I have a file with almost 2 hundred columns, each with a varying number of rows similar to the following (but approximately 80 rows in length):
column1 column2 column3 column4....
abc def ghi jki
lmn opq rst uvw
xyz abc def
ghi jkl
what I need to do is effectively concatenate the columns with column1 being the name of the original column and column2 being the values that were in the rows, something like the following:
column1 abc
column1 lmn
column1 xyz
column1 ghi
column2 def
column2 opq
column3 ghi
column3 rst
column3 abc
column3 jkl
column4 ...
I have very limited skills and have tried to piece together the following, but I'm having no luck:
awk -F"\t" '{ for (i=1;i<=NF;i++) { l=length($i) ; if ( l > linesize[i] ) linesize[i]=l ; }} END \
{ for (l=1;l <= NF; l++) for (j=2;j<=NR;j++) printf "%d/t%d\n",NR==1($l),!(NR==$j&&NF==$l)="" ;; }'\
file_in.txt > file_out.txt
I've done extensive searching and have been unable to find anything that helps (I know for sure that some of the setting of the NR and NF is wrong, but I'm not sure how to fix it), so any help would be much appreciated.

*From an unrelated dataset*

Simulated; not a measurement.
{"formula": "AlTe", "space_group": "R-3m", "property": "band gap under pressure", "method": {"name": "r²SCAN+rVV10, from cells of slightly less and more volume with the shape and atoms relaxed, at 0 K", "program": "dft", "known_error": "In our tests of r²SCAN on nine mostly stiff crystals without moments, the gap's dE/d ln V was on average 1.0 eV from the measured one and its dE/dP 7 meV per GPa, though a soft crystal's error per GPa can be many times that."}, "notes": ["Its molecules, chains or layers are only weakly bound to one another, so the modulus, and any slope per GPa, is rough.", "The slopes leave out spin–orbit coupling, which can change them.", "The remaining notes are on the crystal's structure and ground state.", "The gap in r²SCAN+rVV10 is typically 20 to 30% too narrow, by our tests."], "caution": "Some of these results are doubtful; see the notes after them.", "values": {"gap_slope_with_pressure_meV_per_GPa": -231, "gap_slope_with_log_volume_eV": 5.17, "least_direct_gap_slope_with_log_volume_eV": -0.64, "hydrostatic_bulk_modulus_GPa": 22.4}, "structure": {"cell": {"a": 4.095, "c": 25.921}, "sites": [["Al", "6c", 0, 0, 0.0492], ["Te", "6c", 0, 0, 0.2356]], "relaxed_in": "r²SCAN+rVV10", "starting_structure": "a calculated one from the Alexandria database"}, "ground_state": {"method": "r²SCAN+rVV10", "program": "dft", "energy_above_hull_meV_per_atom": 4, "band_gap_eV": 1.23, "band_gap_with_spin_orbit_eV": 1.15, "magnetic_order": "none"}, "notes_on_the_results": {"notes": ["With 2% less and more volume (steps of 0.02 in ln V), and the shape and atoms relaxed, the pressure changes by +0.50 and −0.40 GPa, which is a bulk modulus of 22.4 GPa. Each 1% of volume changes a by 0.18% and c by 0.64%.", "The r²SCAN+rVV10 gap changes by −105 meV when squeezed and by +102 meV when stretched, so dE/d ln V is 5.17 eV and dE/dP is −230.6 meV per GPa.", "The least direct gap changes by +12 meV when squeezed and by −14 meV when stretched, so its dE/d ln V is −0.64 eV and its dE/dP is 28.6 meV per GPa.", "A slope of under 1 eV in the volume is within the method's error, so even its sign is unsure.", "The remaining notes are on the crystal's structure and ground state.", "The crystal's relaxation began in space group C2/m with 4 atoms in the primitive cell, and ended within 0.03 Å of the higher symmetry of space group R-3m."]}, "run_times": {"this_property": ["r²SCAN+rVV10 relaxation in a fixed cell, 9 runs (4 atoms, 288 k-points): from 4 s (1 step) to 16 s (4 steps) on 16 vCPUs, summing to 78 s.", "r²SCAN+rVV10 single point with band energies, 3 runs (4 atoms, 72 k-points): from 8 s (bands at 79 k-points) to 8 s (bands at 65 k-points) on 4 vCPUs (Intel Xeon), summing to 24 s.", "Together these used 22 vCPU-minutes."]}}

Thanks
It's long enough to do in pure awk
that it's easier to throw it all in a script file of its own instead of doing it as a one-liner:
#!/usr/bin/awk -f
BEGIN { FS = "\t" }
NR == 1 {
for (c = 1; c <= NF; c++)
headers[c] = $c
maxcol = NF
next
}
{
for (c = 1; c <= NF; c++)
if ($c != "")
results[c] = results[c] headers[c] "\t" $c "\n"
}
END {
for (c = 1; c <= maxcol; c++)
printf "%s", results[c]
}
Usage:
$ ./rowify.awk < input.tsv
column1 abc
column1 lmn
column1 xyz
column1 ghi
column2 def
column2 opq
column3 ghi
column3 rst
column3 abc
column3 jkl
column4 jki
column4 uvw
column4 def
This just appends each column name + column value as a new line in a string to the appropriate entry in an array, and then prints them all out at the end.
Alternative one liner with awk
in combination with GNU datamash:
$ datamash --no-strict transpose < input.tsv | awk '{ for (c = 2; c <= NF; c++) if ($c != "N/A") print $1 "\t" $c }'
column1 abc
column1 lmn
column1 xyz
column1 ghi
column2 def
column2 opq
column3 ghi
column3 rst
column3 abc
column3 jkl
column4 jki
column4 uvw
column4 def
The transpose
command switches rows and columns, so lines looks like column1 abc lnm ...
and then the awk just splits that up into individual lines.